Creating the MLflow Model¶

We start by writing a script that creates and trains the model. After that, the script is saved using one of the saving methods offered by MLflow.

Here, we use the model from this simple tutorial and the mlflow.sklearn.log_model method. Please note that the model must be a scikit-learn model.

Once your model is trained, ensure that it is served and listens for input at a URL of your choice. Please note that your model may run on a different machine than the one where MindsDB runs. Here, we assume the URL to be http://localhost:5000/invocations, as in the tutorial.

Let's run the train.py script that provides us with the <run-id> value for the model.

$ python examples/sklearn_logistic_regression/train.py
Score: 0.666
Model saved in run <run-id>

Now, let's execute the following command from the directory where the model resides, providing the <run-id> value.

$ mlflow models serve --model-uri runs:/<run-id>/model

We're ready to move to MindsDB.

Bringing the MLflow Model to MindsDB¶

We execute the command below to create a predictor in MindsDB based on the created model.
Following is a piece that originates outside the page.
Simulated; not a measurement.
{"material": "amorphous SiO₂/largely crystalline HfO₂ with an oxide layer of 50% Dy and 50% Li", "family": "dipole layers between amorphous silica and largely crystalline hafnia", "design": {"dopant": "Li", "codopant": "Dy", "share": 50}, "added_cations_1e14_per_cm2": {"Dy": 3.63, "Li": 3.63}, "method": "Learned potentials made this structure. NEP89 quenched the two films, and PET-MAD relaxed them, and then, with every mass set to 25 u, melted the middle of the stack at 5000 K, held it at 3200 K for 4.5 ps, cooled it to 1400 K in 9 ps and then to 100 K, and relaxed it. r²SCAN in our DFT code at 500 eV (PAW, Γ point, dipole correction) then relaxed it for up to 12 steps, towards 0.12 eV/Å. Atoms tagged 0 stayed where the potentials put them, and those tagged 2 moved as one body. The undoped stacks' and crystalline oxides' values were calculated beforehand in our DFT code, with the same PAW files. A threshold shift is the vacuum step of a blank, which is the same stack with a layer of HfO₂, less this stack's. The learned potential is poor for open 4f shells, so it melted Y in place of Dy, and only the DFT relaxation tells the two apart. There Dy is trivalent, with its 4f electrons held in the core, so their levels are left out of the gap.", "check_against_measurements": "This method missed its check: for six elements, differences between mean shifts were 0.32 V off, where 0.25 was allowed and predicting no change gives 0.44. That supports a large change's direction, and not its size. The other quantities are unchecked. Measured with Dy alone, in other stacks: about −0.25 V from a 1 nm cap, of which an unknown share reached the interface (Van Elshocht et al., Journal of Vacuum Science and Technology B 27, 209, 2009). No measured shift was compared for Li.", "limits": "There is no silicon channel, gate metal or fixed charge, and the layer was put at the interface by hand. The potentials have no explicit long-range electrostatics. PET-MAD's energies favour large dipoles more than r²SCAN's do, so it probably exaggerates differences between layers. The slab's free faces can set its gap. The melt's height is fixed by an assumed volume for each oxide, which the added thickness mostly repeats.", "note": "This is one small glass. Its step scatters from glass to glass by 0.6 to 1.2 V, depending on the layer, so only the mean of many is a prediction. A state's shares are as our DFT code divides it among the atoms, and another division would give other shares.", "caution": "Some of these results are doubtful; see the notes after them.", "zero_of_the_shifts": "The blank only adds HfO₂ to HfO₂, which should shift nothing, yet its vacuum step lies 0.26 ± 0.05 V from that of the stack with no layer, for an unknown cause. So the zero of these shifts is unsure by about that much, and those from the blank were mostly more negative than the measured ones.", "threshold_shift_of_all_cells_V": {"mean": -0.614, "standard_error": 0.071, "cells": 128, "mean_from_the_stack_with_no_layer": -0.349}, "r2SCAN": {"vacuum_step_hafnia_less_silica_eV": -1.968, "slab_gap_eV": 3.617, "highest_filled_state_shares": {"Si": 0.05, "O": 0.93, "Hf": 0.0, "Dy": 0.0, "Li": 0.02}, "lowest_empty_state_shares": {"Si": 0.0, "O": 0.45, "Hf": 0.54, "Dy": 0.01, "Li": 0.0}, "threshold_shift_V": 0.428, "largest_force_left_eV_per_angstrom": 0.046, "dopants": {"Dy": {"effective_coordination_number": 4.23, "oxygen_bond_angstrom": 2.2, "share_of_its_oxygens_on_Si": 0.69, "share_of_its_oxygens_on_Hf": 0.44}, "Li": {"effective_coordination_number": 3.1, "oxygen_bond_angstrom": 1.988, "share_of_its_oxygens_on_Si": 0.92, "share_of_its_oxygens_on_Hf": 0.0}}, "Si_O_Si_bridges": 41, "oxygens_on_one_Si": 15, "O_O_bonds": 0}, "structure_from_the_learned_potentials": {"cell_angstrom": [10.5, 10.5, 29.0], "elements": "Si O Si O O O O Si Si Si O Si Si O O O O O Si O O O Si Si O O Si O O Si Si O Si O O O O O Si O O Si O O O O O Si Si O O O O Si Si O O O O O O Si Si O O O O Si O Si O O O Hf Hf O Hf Hf O Hf Hf O O O O O O O O O Hf Hf Hf O O O O O O O Hf Hf Hf Hf O O O O Hf O O O Hf O O Hf O O O O O Hf O O O O O Hf O O O O Hf O Hf Hf Hf Hf O O O O O Hf Dy Li O O O Dy O Dy O O O Li Li O Li Dy", "tags": "1111100100001101100111010101011000010011100001010010110000011100101110112221112112112111112221111212111212121111121222121121221211121111121112211111111111111111", "positions_angstrom": [[6.907, 5.646, 9.984], [2.966, 4.982, 13.838], [1.871, 4.099, 10.728], [6.013, 9.93, 14.578], [7.118, 10.173, 10.026], [4.228, 0.771, 6.206], [3.615, 0.023, 8.561], [9.963, 5.902, 10.186], [8.544, 1.323, 6.322], [1.654, 8.799, 6.827], [7.317, 7.693, 6.304], [6.32, 3.353, 6.358], [8.456, 6.863, 12.262], [8.687, 5.554, 13.242], [10.498, 6.438, 8.748], [9.691, 7.126, 11.239], [8.219, 8.142, 13.174], [3.289, 8.769, 6.657], [4.272, 9.977, 7.176], [7.084, 6.616, 11.364], [0.424, 4.349, 13.475], [8.94, 7.174, 17.597], [1.027, 1.058, 6.038], [6.547, 2.628, 9.454], [3.034, 5.487, 8.223], [5.374, 1.731, 10.266], [7.544, 6.204, 6.946], [1.074, 9.476, 11.951], [8.376, 9.32, 8.187], [6.695, 0.808, 14.092], [9.691, 4.918, 14.35], [3.107, 3.1, 7.332], [0.102, 6.146, 7.168], [7.594, 2.522, 5.774], [7.888, 10.376, 5.906], [7.904, 2.015, 10.019], [9.104, 5.886, 6.639], [1.35, 9.315, 8.368], [1.907, 3.777, 13.558], [9.794, 10.456, 10.073], [2.876, 7.349, 10.154], [2.081, 4.222, 7.868], [1.308, 1.248, 7.643], [0.946, 4.78, 6.86], [2.177, 1.953, 5.26], [0.664, 5.119, 10.959], [8.712, 1.345, 7.967], [6.007, 0.371, 11.017], [7.343, 9.203, 6.907], [6.665, 4.953, 6.366], [6.677, 0.928, 12.416], [1.139, 9.95, 5.779], [9.164, 3.568, 15.112], [3.683, 6.074, 9.639], [8.544, 0.18, 9.091], [5.803, 9.532, 7.298], [6.145, 2.661, 7.837], [0.892, 7.412, 6.518], [7.179, 6.339, 8.525], [10.292, 5.969, 15.428], [1.544, 3.518, 9.253], [0.45, 0.239, 11.18], [2.012, 0.276, 8.755], [4.918, 3.121, 5.522], [5.247, 6.387, 9.821], [10.025, 1.533, 5.678], [1.745, 0.748, 10.261], [3.282, 6.567, 14.063], [3.361, 4.785, 10.659], [3.613, 2.255, 6.032], [6.242, 4.116, 10.086], [2.091, 7.655, 13.805], [1.93, 9.682, 21.892], [8.936, 8.011, 23.022], [0.197, 5.574, 21.414], [9.095, 4.555, 17.755], [8.948, 2.714, 20.806], [8.645, 2.77, 16.916], [8.946, 4.585, 21.919], [3.49, 5.723, 17.397], [5.466, 7.916, 19.295], [7.187, 6.766, 23.15], [1.644, 4.547, 17.372], [7.181, 1.125, 20.603], [5.434, 1.619, 22.596], [1.933, 9.871, 17.944], [7.167, 8.947, 19.714], [6.799, 3.851, 16.994], [0.226, 6.421, 19.462], [5.372, 1.803, 18.788], [3.677, 0.283, 22.429], [7.178, 0.283, 22.44], [5.434, 8.019, 23.015], [3.661, 8.906, 19.641], [3.703, 3.659, 20.37], [1.909, 2.646, 14.734], [1.98, 1.901, 18.777], [3.689, 9.205, 23.732], [7.033, 6.506, 15.644], [8.937, 1.615, 22.612], [0.156, 0.481, 18.628], [2.124, 2.649, 16.835], [3.732, 0.327, 18.676], [3.697, 5.578, 21.412], [3.429, 6.242, 19.397], [1.936, 1.619, 22.594], [7.206, 6.369, 19.47], [1.925, 7.112, 21.215], [7.285, 5.8, 17.383], [3.661, 1.088, 20.592], [8.953, 9.939, 18.225], [5.431, 9.757, 18.132], [1.948, 2.7, 20.801], [5.447, 4.592, 21.909], [0.152, 1.758, 16.799], [0.176, 0.281, 22.439], [5.427, 7.111, 21.21], [3.686, 6.764, 23.153], [3.979, 3.845, 16.832], [0.182, 9.201, 23.74], [3.636, 1.215, 16.766], [7.15, 0.322, 18.704], [7.176, 9.204, 23.74], [1.797, 7.202, 17.433], [1.946, 4.589, 21.91], [0.187, 6.76, 23.159], [7.188, 3.666, 20.37], [7.202, 5.575, 21.412], [0.207, 3.684, 20.382], [8.965, 1.943, 18.839], [0.654, 9.825, 14.953], [5.435, 9.684, 21.88], [5.437, 2.365, 16.612], [0.239, 9.071, 19.691], [0.053, 5.868, 17.416], [8.965, 8.066, 19.363], [5.449, 2.679, 20.777], [1.933, 8.014, 23.02], [4.936, 9.7, 11.305], [5.342, 6.617, 17.743], [0.213, 1.135, 20.585], [8.939, 7.108, 21.214], [8.93, 9.678, 21.894], [1.884, 7.977, 19.351], [6.354, 7.888, 14.21], [6.112, 8.3, 10.196], [8.262, 0.99, 14.451], [5.788, 2.041, 14.707], [10.346, 1.302, 12.228], [3.086, 8.605, 11.782], [4.474, 7.158, 13.145], [10.353, 1.226, 14.414], [3.649, 6.791, 15.646], [7.202, 1.308, 16.939], [8.58, 5.075, 10.097], [0.268, 8.576, 13.41], [8.509, 1.742, 11.745], [2.158, 3.163, 12.051], [4.68, 3.455, 11.136], [2.141, 8.823, 15.867]]}, "structure_after_r2SCAN": {"cell_angstrom": [10.5, 10.5, 29.0], "elements": "Si O Si O O O O Si Si Si O Si Si O O O O O Si O O O Si Si O O Si O O Si Si O Si O O O O O Si O O Si O O O O O Si Si O O O O Si Si O O O O O O Si Si O O O O Si O Si O O O Hf Hf O Hf Hf O Hf Hf O O O O O O O O O Hf Hf Hf O O O O O O O Hf Hf Hf Hf O O O O Hf O O O Hf O O Hf O O O O O Hf O O O O O Hf O O O O Hf O Hf Hf Hf Hf O O O O O Hf Dy Li O O O Dy O Dy O O O Li Li O Li Dy", "tags": "1111100100001101100111010101011000010011100001010010110000011100101110112221112112112111112221111212111212121111121222121121221211121111121112211111111111111111", "positions_angstrom": [[6.815, 5.74, 9.982], [2.655, 5.082, 13.817], [1.797, 4.176, 10.718], [5.885, 9.99, 14.491], [7.131, 10.296, 10.035], [4.228, 0.771, 6.206], [3.615, 0.023, 8.561], [9.905, 5.986, 10.186], [8.544, 1.323, 6.322], [1.654, 8.799, 6.827], [7.317, 7.693, 6.304], [6.32, 3.353, 6.358], [8.36, 7.054, 12.155], [8.396, 5.747, 13.148], [10.498, 6.438, 8.748], [9.649, 7.258, 11.194], [8.178, 8.344, 13.069], [3.289, 8.769, 6.657], [4.272, 9.977, 7.176], [6.971, 6.853, 11.276], [0.125, 4.532, 13.384], [8.344, 7.233, 17.472], [1.027, 1.058, 6.038], [6.511, 2.721, 9.452], [3.034, 5.487, 8.223], [5.356, 1.8, 10.276], [7.544, 6.204, 6.946], [0.993, 9.646, 11.995], [8.376, 9.32, 8.187], [6.41, 0.952, 14.093], [9.383, 5.089, 14.254], [3.107, 3.1, 7.332], [0.102, 6.146, 7.168], [7.594, 2.522, 5.774], [7.888, 10.376, 5.906], [7.893, 2.211, 10.005], [9.104, 5.886, 6.639], [1.35, 9.315, 8.368], [1.579, 3.896, 13.51], [9.8, 10.494, 10.048], [2.809, 7.406, 10.153], [2.081, 4.222, 7.868], [1.308, 1.248, 7.643], [0.946, 4.78, 6.86], [2.177, 1.953, 5.26], [0.614, 5.218, 10.941], [8.712, 1.345, 7.967], [5.999, 0.453, 11.03], [7.343, 9.203, 6.907], [6.665, 4.953, 6.366], [6.642, 1.049, 12.435], [1.139, 9.95, 5.779], [8.792, 3.77, 14.974], [3.615, 6.126, 9.639], [8.544, 0.18, 9.091], [5.803, 9.532, 7.298], [6.145, 2.661, 7.837], [0.892, 7.412, 6.518], [7.179, 6.339, 8.525], [9.936, 6.162, 15.335], [1.515, 3.555, 9.257], [0.4, 0.376, 11.166], [2.012, 0.276, 8.755], [4.918, 3.121, 5.522], [5.178, 6.462, 9.773], [10.025, 1.533, 5.678], [1.74, 0.793, 10.255], [2.946, 6.679, 14.011], [3.296, 4.849, 10.687], [3.613, 2.255, 6.032], [6.15, 4.209, 10.082], [1.78, 7.763, 13.669], [1.298, 9.789, 21.762], [8.304, 8.117, 22.892], [-0.435, 5.681, 21.284], [8.505, 4.592, 17.527], [8.311, 2.808, 20.646], [8.05, 2.783, 16.614], [8.314, 4.691, 21.789], [2.89, 5.803, 17.313], [4.851, 7.994, 19.158], [6.555, 6.872, 23.02], [1.062, 4.63, 17.339], [6.567, 1.232, 20.475], [4.802, 1.725, 22.466], [1.324, 9.952, 17.838], [6.542, 9.035, 19.594], [6.234, 3.914, 16.707], [-0.396, 6.521, 19.346], [4.751, 1.91, 18.665], [3.045, 0.39, 22.299], [6.546, 0.389, 22.31], [4.802, 8.126, 22.885], [3.049, 9.003, 19.531], [3.069, 3.763, 20.247], [1.459, 2.758, 14.679], [1.373, 1.982, 18.688], [3.057, 9.312, 23.602], [6.524, 6.638, 15.51], [8.305, 1.721, 22.482], [-0.475, 0.573, 18.495], [1.555, 2.761, 16.781], [3.118, 0.413, 18.562], [3.065, 5.684, 21.282], [2.84, 6.357, 19.295], [1.304, 1.725, 22.464], [6.625, 6.458, 19.339], [1.293, 7.218, 21.085], [6.701, 5.852, 17.22], [3.048, 1.191, 20.472], [8.327, 10.019, 18.096], [4.808, 9.841, 18.016], [1.312, 2.807, 20.684], [4.815, 4.698, 21.779], [-0.378, 1.82, 16.666], [-0.456, 0.387, 22.309], [4.795, 7.217, 21.08], [3.054, 6.87, 23.023], [3.395, 3.932, 16.759], [-0.45, 9.307, 23.61], [3.041, 1.297, 16.657], [6.535, 0.414, 18.583], [6.544, 9.31, 23.611], [1.211, 7.28, 17.349], [1.314, 4.695, 21.781], [-0.445, 6.866, 23.029], [6.552, 3.771, 20.234], [6.57, 5.682, 21.282], [-0.428, 3.787, 20.252], [8.338, 2.033, 18.648], [0.13, 9.854, 14.833], [4.804, 9.79, 21.75], [4.836, 2.442, 16.462], [-0.393, 9.175, 19.568], [-0.552, 5.922, 17.324], [8.335, 8.148, 19.222], [4.815, 2.779, 20.648], [1.301, 8.121, 22.891], [4.952, 9.747, 11.331], [4.769, 6.636, 17.651], [-0.442, 1.237, 20.451], [8.308, 7.214, 21.084], [8.298, 9.785, 21.765], [1.262, 8.095, 19.232], [6.195, 7.992, 13.946], [5.989, 8.356, 10.186], [7.886, 1.383, 14.689], [5.28, 2.058, 14.563], [10.208, 1.447, 12.166], [2.966, 8.726, 11.744], [4.192, 7.262, 13.149], [10.027, 1.293, 14.342], [3.117, 6.909, 15.621], [6.537, 1.366, 16.828], [8.497, 5.192, 10.207], [-0.074, 8.679, 13.222], [8.474, 2.121, 11.672], [1.953, 3.244, 12.055], [4.629, 3.516, 11.106], [1.596, 8.822, 15.767]]}, "notes_on_the_results": {"known_limit": "Where our DFT code holds a lanthanide's 4f shell in the core, it uses pslibrary's PAW files with an added f projector. That projector was set by agreement with VASP, so a repeat in VASP isn't wholly independent. "}, "run_times": ["melt and quench of 2 cells with the learned potential PET-MAD, 64 runs (160 atoms): 2,082 to 7,195 s each on 4 vCPUs (AMD EPYC, Intel Xeon).", "r²SCAN relaxation in our DFT code, 128 runs (160 atoms): 103 to 866 s each on 16 vCPUs (AMD EPYC, Intel Xeon).", "HSE06 single point in our DFT code, 4 runs (160 atoms): 633 to 886 s each on 16 vCPUs (AMD EPYC, Intel Xeon)."]}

CREATE PREDICTOR mindsdb.byom_mlflow 
PREDICT `1`  -- `1` is the target column name
USING 
    url.predict='http://localhost:5000/invocations', 
    format='mlflow', 
    data_dtype={"0": "integer", "1": "integer"};

Now, you can fetch predictions using the standard MindsDB syntax. Follow the guide on the SELECT statement to learn more.

SELECT `1`
FROM byom_mlflow
WHERE `0`=2;

Advanced Example of Keras NLP Model¶

Before we start, download the natural language processing (NLP) dataset from Kaggle to reproduce the steps of this example.

Here, we look at the best practices when your model needs custom data preprocessing, which is quite common.
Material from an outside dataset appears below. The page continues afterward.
all of elements, were 0.31 eV off, and 0.11 eV too low on average. Works between other compounds, and the distance, are unchecked. About a fifth of the library was added after this comparison: most of its magnets, ordered alloys and semimetals, every crystal of over 24 atoms, and those with Pr, Nd or a noble gas.", "properties": {"work of separation": {"bar": "missed, with an error in a change of 1.18 J/m², against a bar of 0.45 and 1.44 for predicting no change", "least_change_taken_as_resolved": "1.45 J/m²"}, "contact potential": {"bar": "missed, with an error in a change of 0.41 eV, against a bar of 0.30 and 0.82 for predicting no change", "least_change_taken_as_resolved": "0.45 eV"}}}, "warnings": ["Nothing tests whether the two crystals would react, or whether this interface could be grown. Other faces, endings or oxygen contents can give very different values."], "substrate": {"formula": "Ni3P", "space_group": "I-4", "lattice_lengths_A": [8.844, 8.844, 4.317], "face": "(110)", "cells_in_the_ending": 1, "outer_planes_before_relaxing": "Ni₂, NiP at 0.4 Å, P at 1.0 Å, Ni at 1.3 Å", "bare_work_function_eV": 4.89}, "film": {"formula": "Ti5Si3", "space_group": "P6_3/mcm", "lattice_lengths_A": [7.44, 7.44, 5.104], "face": "(10-10)", "cells_in_the_ending": 1, "outer_planes_before_relaxing": "Ti₂, Ti₂ at 0.5 Å, Si₂ at 0.9 Å, Si₂ at 2.3 Å", "note": "The lattice lengths are the unstrained crystal's, and the bare levels the strained film's.", "bare_work_function_eV": 3.96}, "fit": "3 cells of Ti₅Si₃(10-10) on 4 of Ni₃P(110), with [1-213] along [001], in 108.0 Å² and 224 atoms; the film is strained by −0.4% and −4.8% in the plane and +2.0% along its normal", "values": {"work_of_separation_J_per_m2": 4.17, "shortest_distance_across_A": 2.32, "contact_potential_eV": -0.94}, "standard_errors": {}, "definitions": {"work_of_separation_J_per_m2": "The energy to part the interface into two relaxed slabs, with the film still strained.", "shortest_distance_across_A": "The shortest distance between an atom of the substrate and one of the film.", "contact_potential_eV": "The film's work function less the substrate's, on the bare faces that join."}, "search": ["the learned potential PET-MAD, with D3's dispersion, relaxed 48 placings of 3 pairs of endings, and has a work of separation of 4.40 J/m² for this one", "Ni₃P ends, before relaxing and in one cell of its face, in Ni₂, NiP at 0.4 Å, P at 1.0 Å, Ni at 1.3 Å", "Ti₅Si₃ ends, before relaxing and in one cell of its face, in Ti₂, Ti₂ at 0.5 Å, Si₂ at 0.9 Å, Si₂ at 2.3 Å"], "other_endings": ["in the same DFT with Ti₅Si₃ ending in Ti₂Si₂, Ti₂ at 1.6 Å, Ti₂ at 2.1 Å, Si₂ at 2.5 Å, which ranks 0.89 J/m² behind: contact potential −0.88 eV and work of separation 3.28 J/m² (its joined cell's furthest atom, of Ni, moved 0.68 Å)", "in the same DFT with Ti₅Si₃ ending in Si₂, Ti₂ at 0.4 Å, Ti₂ at 0.9 Å, Ti₂Si₂ at 2.5 Å, which ranks 0.91 J/m² behind: contact potential −0.20 eV and work of separation 3.18 J/m² (its joined cell's furthest atom, of Ti, moved 0.53 Å)"], "bonding": "shortest distance across 2.32 Å (Ti–Ni, the film's atom first); contacts within 1.17 times their covalent radii and 0.7 Å of both atoms' shortest: Ti–Ni 30.6 per nm² at 2.32–3.13 Å, Si–Ni 3.7 per nm² at 2.32–2.33 Å, Ti–P 12.0 per nm² at 2.41–3.09 Å", "structure": {"cell_A": [[-8.634, 0.0, 0.0], [0.0, -12.508, 0.0], [0.0, 0.0, 38.4]], "symbols": "Ni Ni P Ni P Ni Ni Ni Ni Ni Ni P Ni P Ni Ni Ni Ni P Ni P Ni Ni Ni Ni Ni Ni P Ni P Ni Ni Ni Ni P Ni P Ni Ni Ni Ni Ni Ni P Ni P Ni Ni Ni Ni P Ni P Ni Ni Ni Ni Ni Ni P Ni P Ni Ni Ni Ni P Ni P Ni Ni Ni Ni Ni Ni P Ni P Ni Ni Ni Ni P Ni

We use the mlflow.pyfunc module to complete the following:

Save the model using mlflow.pyfunc.save_model.
Subclass mlflow.pyfunc.PythonModel to wrap the model in a way compatible with MLflow that enables our custom inference logic to be called.
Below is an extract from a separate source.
11.08], [-1.375, 7.07, 11.123], [-2.673, 11.835, 11.186], [-4.97, 13.199, 11.443], [2.031, 7.518, 12.728], [-4.763, 5.645, 12.82], [-2.96, 9.471, 12.847], [-3.388, 14.216, 12.885], [-5.403, 10.322, 12.894], [-2.308, 4.539, 12.911], [0.108, 3.627, 12.981], [-0.4, 8.606, 13.019], [-2.13, 2.131, 13.72], [-0.161, 6.1, 13.724], [-5.111, 7.977, 13.771], [0.258, 1.054, 13.702], [2.26, 5.045, 13.748], [-2.601, 7.048, 13.741], [-0.715, 11.053, 13.793], [-3.165, 11.844, 13.866], [-1.164, 4.094, 15.328], [0.825, 8.013, 15.294], [-4.136, 9.934, 15.325], [-6.07, 6.013, 15.311], [1.258, 3.085, 15.283], [3.228, 7.011, 15.251], [-1.663, 9.009, 15.293], [-3.592, 5.088, 15.258], [1.008, 5.538, 16.117], [-0.938, 1.614, 16.101], [-1.924, 11.419, 16.157], [-3.88, 7.486, 16.129], [-4.367, 12.414, 16.127], [-6.32, 8.481, 16.089], [0.562, 10.491, 16.104], [-1.391, 6.564, 16.095], [0.044, 3.566, 17.688], [1.985, 7.49, 17.674], [-2.898, 9.446, 17.705], [-4.856, 5.54, 17.716], [-5.34, 10.439, 17.659], [-3.387, 14.387, 17.656], [-0.428, 8.521, 17.654], [-2.388, 4.608, 17.712], [2.25, 5.04, 18.531], [0.279, 1.115, 18.587], [-0.658, 10.954, 18.585], [-2.651, 7.036, 18.598], [-3.144, 11.93, 18.487], [-5.115, 7.995, 18.527], [-2.169, 2.114, 18.484], [-0.199, 6.058, 18.508]]}, "structure_relaxed_in_r2scan": {"lattice_angstrom": [[3.921, 7.841, 0.0], [-7.841, 7.841, 0.0], [-0.85, 5.535, 35.384]], "species": ["Mo", "Mo", "Mo", "Rh", "Rh", "Rh", "Rh", "Mo", "Rh", "Rh", "Rh", "Rh", "Rh", "Rh", "Rh", "Rh", "Si", "Si", "Si", "Rh", "Rh", "Rh", "Si", "Rh", "Ge", "Rh", "Mo", "Rh", "Rh", "Rh", "Ge", "Rh", "Ge", "Si", "Si", "Ge", "Rh", "Ge", "Ge", "Rh", "Rh", "Si", "Si", "Si", "Si", "Si", "Si", "Ge", "Ge", "Ge", "Ge", "Ge", "Ge", "Si", "Si", "Si", "Si", "Si", "Si",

Creating the MLflow Model¶

In the script that trains the model, like this one or that one, there should be a call to the mlflow.pyfunc.save_model function at the end. It is to save every produced artifact.

mlflow.pyfunc.save_model(
    path="nlp_kaggle",
    python_model=Model(),
    conda_env=conda_env,
    artifacts=artifacts
)

Here, artifacts is a dictionary storing all the expected output after running the training phase. In this case, we want both a model and a tokenizer to preprocess the input text. And conda_env specifies the environment in which your model is executed when it is served in a self-contained conda environment. It should include all the required packages and dependencies, like below:

# these are accessible inside the Model() wrapper
artifacts = {
    'model': model_path,
    'tokenizer_path': tokenizer_path,
}

# specs for an environment that is created when serving the model
conda_env = {
    'name': 'nlp_keras_env',
    'channels': ['defaults'],
    'dependencies': [
        'python=3.8',
        'pip',
        {
            'pip': [
                'mlflow',
                'tensorflow',
                'cloudpickle',
                'nltk',
                'pandas',
                'numpy',
                'scikit-learn',
                'tqdm',
            ],
        },
    ],
}

Finally, to store the model, you need to provide the wrapper class that loads all the produced artifacts into an accessible "context" and implements all the required inference logic.

class Model(mlflow.pyfunc.PythonModel):
    def load_context(self, context):
        # we use paths in the context to load everything
        self.model_path = context.artifacts['model']
        self.model = load_model(self.model_path)
        with open(context.artifacts['tokenizer_path'], 'rb') as f:
            self.tokenizer = pickle.load(f)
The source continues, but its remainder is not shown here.